The record for the first human to swim across the Atlantic ocean goes to Frenchman Benoit Lecomte who completed the task in 1995. Lecomte entered the water at Hyannis Massachusetts and emerged again 74 days later at Quiberon France having swum some 3,736 miles (followed most of the way by a ten foot shark). (when asked for comment Alain Bombard replied “I will certainly refrain from tearing him apart, since people made fun of me”).
On July 25th, 1909 Frenchman Louis Bleriot became the first pilot to fly across the English Channel. Bleriot was born in Cambrai July 1st, 1872 and studied engineering in Paris. On the 25 of July 1909 he was delivered into the history books in a little over 37 minutes having lofted skyward from a field in Calais. In spite of getting lost over the Channel he landed his plane safely in England much to the delight of France and the annoyance of Brittan.

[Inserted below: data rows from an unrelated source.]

Relaxed structures: W2Mo2Se3STe4

Biaxial strain was applied to a sheet of W2Mo2Se3STe4 in its plane. Positive strain is tensile. Only the atoms relaxed in the strained cells.

A sheet of W2Mo2Se3STe4, +0.5% biaxial strain in its plane, relaxed in r2SCAN (VASP):
12
Lattice="0 -6.874 0 5.9539 3.437 0 0 0 16.474" pbc="T T F"
Te 0.991 -5.156 6.512
Te 3.971 -3.439 6.574
Te 0.99 -1.719 6.563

In 1988, another Frenchman, Remy Bricka, took 64 days to "ski" across the Atlantic on polyester floats. Which brings me back to the ocean and 27 year old Maud Fontenoy the first woman to row solo from Peru to Polynesia. She rowed for the duration of 72 days in a 23 foot long boat arriving at her destination a month ahead of schedule owing to favorable seas.
The kids are asleep with Harry Potter dreams, and I too shall fade away into the effortless bobbing of a small boat drifting across the open and forever oceans.